Don't put off your plan for saving

August 28, 2005|By KNIGHT RIDDER/TRIBUNE

The primary concern of most parents is to make sure that their children live healthy lives filled with as much opportunity as possible.

And while many parents are on top of contributing generously to college funds for their kids - some even before the children are born - it's important that mom and dad don't get so caught up in providing for their children's education that they neglect their own retirement savings.

Putting off saving for retirement until after your kids have left the nest can mean the difference between a retirement you really enjoy and one filled with strain and financial burden.

Duane Meek, senior vice resident for Retirement Plans for Nationwide Financial Services, offers a breakdown:

"A 30-year-old parent who began saving for retirement when the first child was born could have saved more than $750,000 if he or she had invested about 6 percent of his or her salary in a 401(k) and received a 3 percent employer match with a modest annual return of 7 percent.

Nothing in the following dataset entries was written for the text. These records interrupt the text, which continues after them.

Relaxed structures: TaC

One point defect at a time was put into TaC: C vacancy (site 1 of 2); C vacancy (site 2 of 2); Ta vacancy (site 2 of 2). The perfect cell has 32 atoms. Its lattice was held, and the atoms relaxed.

TaC (P63mc), relaxed in PBEsol (VASP):
{"group": "P6_3mc", "cell": {"a": 3.398, "c": 10.997}, "sites": [["C", "2a", 0, 0, 0.0011], ["C", "2b", "1/3", "2/3", 0.2486], ["Ta", "2a", 0, 0, 0.1908], ["Ta", "2b", "1/3", "2/3", 0.4356]]}

A neutral C vacancy (site 1 of 2) in TaC (P63mc), 32-atom cell, relaxed in PBEsol (VASP):
{"group": "P3m1", "cell": {"a": 6.796, "c": 10.997}, "sites": [["C", "1a", 0, 0, 0.5036], ["C", "1a", 0, 0, 0.9962], ["C", "1c", "2/3", "1/3", 0.7522], ["C", "3d", 0.1678, 0.3356, 0.7489], ["C", "3d", 0.3465, 0.1733, 0.259], ["C", "3d", 0.5024, 0.0048, 0.005], ["C", "3d", 0.5032, 0.0064, 0.4913], ["Ta", "1a", 0, 0, 0.3141], ["Ta", "1a", 0, 0, 0.8048], ["Ta", "1b", "1/3", "2/3", 0.0595], ["Ta", "1c", "2/3", "1/3", 0.5627], ["Ta", "3d", 0.0016, 0.5008, 0.813], ["Ta", "3d", 0.0367, 0.5184, 0.3012], ["Ta", "3d", 0.1703, 0.3405, 0.5595], ["Ta", "3d", 0.3289, 0.1645, 0.0713]]}

A neutral C vacancy (site 2 of 2) in TaC (P63mc), 32-atom cell, relaxed in PBEsol (VASP):
{"group": "P3m1", "cell": {"a": 6.796, "c": 10.997}, "sites": [["C", "1a", 0, 0, 0.9987], ["C", "1b", "1/3", "2/3", 0.251], ["C", "1c", "2/3", "1/3", 0.7502], ["C", "3d", 0.0095, 0.5048, 0.5073], ["C", "3d", 0.1666, 0.3331, 0.7444], ["C", "3d", 0.3282, 0.1641, 0.2535], ["C", "3d", 0.5007, 0.0013, 0.9969], ["Ta", "1a", 0, 0, 0.3298], ["Ta", "1a", 0, 0, 0.8034], ["Ta", "1b", "1/3", "2/3", 0.0642], ["Ta", "1c", "2/3", "1/3", 0.5642], ["Ta", "3d", 0.0018, 0.5009, 0.3146], ["Ta", "3d", 0.0034, 0.5017, 0.8064], ["Ta", "3d", 0.1513, 0.3026, 0.5558], ["Ta", "3d", 0.332, 0.166, 0.065]]}

A neutral Ta vacancy (site 2 of 2) in TaC (P63mc), 32-atom cell, relaxed in PBEsol (VASP):
{"group": "P3m1", "cell": {"a": 6.796, "c": 10.997}, "sites": [["C", "1a", 0, 0, 0.5604], ["C", "1a", 0, 0, 0.9874], ["C", "1b", "1/3", "2/3", 0.2497], ["C", "1c", "2/3", "1/3", 0.7463], ["C", "3d", 0.1736, 0.3473, 0.7548], ["C", "3d", 0.3387, 0.1693, 0.2449], ["C", "3d", 0.5016, 0.0033, 0.0063], ["C", "3d", 0.5022, 0.0044, 0.4909], ["Ta", "1a", 0, 0, 0.7886], ["Ta", "1b", "1/3", "2/3", 0.0653], ["Ta", "1c", "2/3", "1/3", 0.56], ["Ta", "3d", 0.1739, 0.3479, 0.5678], ["Ta", "3d", 0.3213, 0.1607, 0.0622], ["Ta", "3d", 0.5031, 0.0061, 0.8159], ["Ta", "3d", 0.5038, 0.0077, 0.2989]]}

Relaxed structures: Cmcm NiB(010) on C2/m Al2O3(100)

2 cells of NiB(010) on 1 of Al2O3(100), with [001] along [010]; the film is strained by −1.9% and −3.5% in the plane and +2.8% along its normal. The learned potential PET-MAD placed the film on the substrate, for up to three pairs of terminations. DFT then relaxed up to 6 Å on each side of the interface, with the rest of the substrate held and the rest of the film rigid, and the same atoms of each slab alone.

The interface (16 Al, 12 B, 12 Ni and 24 O atoms), relaxed in r2SCAN+rVV10:
64
Lattice="2.9028 0 0 0 5.6097 0 0 0 46.08" pbc="T T F"
O 1.452 1.139 6.738
O 1.451 4.311 6.763
Al 0 5.534 6.997
Al 1.452 2.719 7.577
O 0.001 2.703 8.592
O 0.001 5.559 8.816
Al 1.452 5.522 9.782
Al 0.001 2.798 10.473
O 1.452 3.965 10.566
O 1.452 1.454 10.671
O 0 2.636 12.419
O 0 0.106 12.547
Al 1.451 1.284 12.589
Al 0 4.162 13.357
O 1.451 4.113 14.339
O 1.451 1.406 14.448
Al 0 1.357 15.43
Al 1.451 4.235 16.198
O 0 5.413 16.24
O 0 2.883 16.368
O 1.451 4.061 18.121
O 1.451 1.531 18.249
Al 0 2.709 18.291
Al 1.451 5.587 19.059
O 0 5.538 20.041
O 0 2.831 20.15
Al 1.451 2.782 21.131
Al 0 0.05 21.899
O 1.451 1.228 21.941
O 1.451 4.308 22.069
O 0 5.484 23.827
O 0 2.961 23.941
Al 1.451 4.133 23.997
Al 0 1.409 24.743
O 1.451 1.375 25.719
O 1.452 4.235 25.869
Al 0 4.214 26.858
Al 1.452 1.402 27.568
O 0 0.166 27.713
O 0 2.64 27.686
Ni 0.001 2.827 29.991
Ni 0.001 5.584 29.99
B 1.452 1.403 30.45
B 1.452 4.205 30.486
B 0.001 1.401 31.493
B 0.001 4.207 31.517
Ni 1.452 0.005 32.141
Ni 1.452 2.798 32.143
Ni 0.001 4.207 33.646
Ni 0.001 1.401 33.651
B 1.452 2.804 34.232
B 1.452 5.609 34.232
B 0 2.804 35.257
B 0 5.609 35.257
Ni 1.449 1.402 35.84
Ni 1.449 4.207 35.84
Ni 2.901 0 37.356
Ni 2.901 2.805 37.356
B 1.45 1.404 37.978
B 1.45 4.209 37.978
B 2.901 1.404 39.029
B 2.901 4.209 39.029
Ni 1.451 0.003 39.48
Ni 1.451 2.808 39.48

The strained slab of Cmcm NiB(010) alone (12 B and 12 Ni atoms), relaxed in r2SCAN+rVV10:
24
Lattice="2.9028 0 0 0 5.6097 0 0 0 23.04" pbc="T T F"
Ni 0.003 2.804 6.785
Ni 0.003 5.609 6.785
B 1.455 1.402 7.223
B 1.455 4.207 7.223
B 0.003 1.402 8.279
B 0.003 4.207 8.279
Ni 1.455 2.804 8.916
Ni 1.455 5.609 8.916
Ni 0.004 1.402 10.423
Ni 0.004 4.207 10.423
B 1.455 2.804 11.007
B 1.455 5.609 11.007
B 0.003 2.804 12.03
B 0.003 5.608 12.03
Ni 1.452 1.401 12.612
Ni 1.452 4.206 12.612
Ni 0.001 0 14.129
Ni 0.001 2.805 14.129
B 1.453 1.404 14.751
B 1.453 4.209 14.751
B 0.001 1.403 15.802
B 0.001 4.208 15.802
Ni 1.454 0.003 16.253
Ni 1.454 2.807 16.253

Relaxed structures: SnBiSbTe4

One point defect at a time was put into SnBiSbTe4: Sb vacancy; Te-on-Sb antisite. The perfect cell has 28 atoms. Its lattice was held, and the atoms relaxed.

A neutral Te-on-Sb antisite in SnBiSbTe4 (R3m), 28-atom cell, relaxed in rev-vdW-DF2 (VASP):
{"group": "R3m", "cell": {"a": 8.812, "c": 41.659}, "sites": [["Bi", "3a", 0, 0, 0.0733], ["Bi", "9b", 0.0007, 0.5003, 0.0728], ["Sb", "9b", 0.1667, 0.3334, 0.2596], ["Sn", "3a", 0, 0, 0.5014], ["Sn", "9b", 0.1668, 0.3337, 0.8342], ["Te", "3a", 0, 0, 0.2126], ["Te", "3a", 0, 0, 0.3627], ["Te", "3a", 0, 0, 0.6328], ["Te", "3a", 0, 0, 0.7886], ["Te", "3a", 0, 0, 0.9273], ["Te", "9b", 0.0004, 0.5002, 0.3648], ["Te", "9b", 0.0005, 0.5003, 0.2129], ["Te", "9b", 0.1669, 0.3337, 0.1227], ["Te", "9b", 0.1701, 0.3403, 0.9669]]}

"Conversely, a person who began saving after sending his, or her, child to college would have saved only a little over $185,000 at retirement. That's 300 percent less money to live off of during the golden years." (This calculation assumes the parent retires at 67 and had a starting salary of $35,000, which increased 3 percent each year until retirement.)

Here are some of Meek's additional tips for both retirement and college:

Start early and take advantage of the power of compounding. Saving a little now might not seem like much, but the earlier you start, the closer you are to achieving your financial goals.

Make it automatic. It's much easier to save extra money when you pay yourself first.

Invest extra money. Make that extra income from a bonus, tax refund or inheritance work for you by putting a portion of that money into your child's college fund.

Ask for relatives to help. Instead of having family members buy gifts for birthdays and holidays, ask them to contribute to a college savings plan.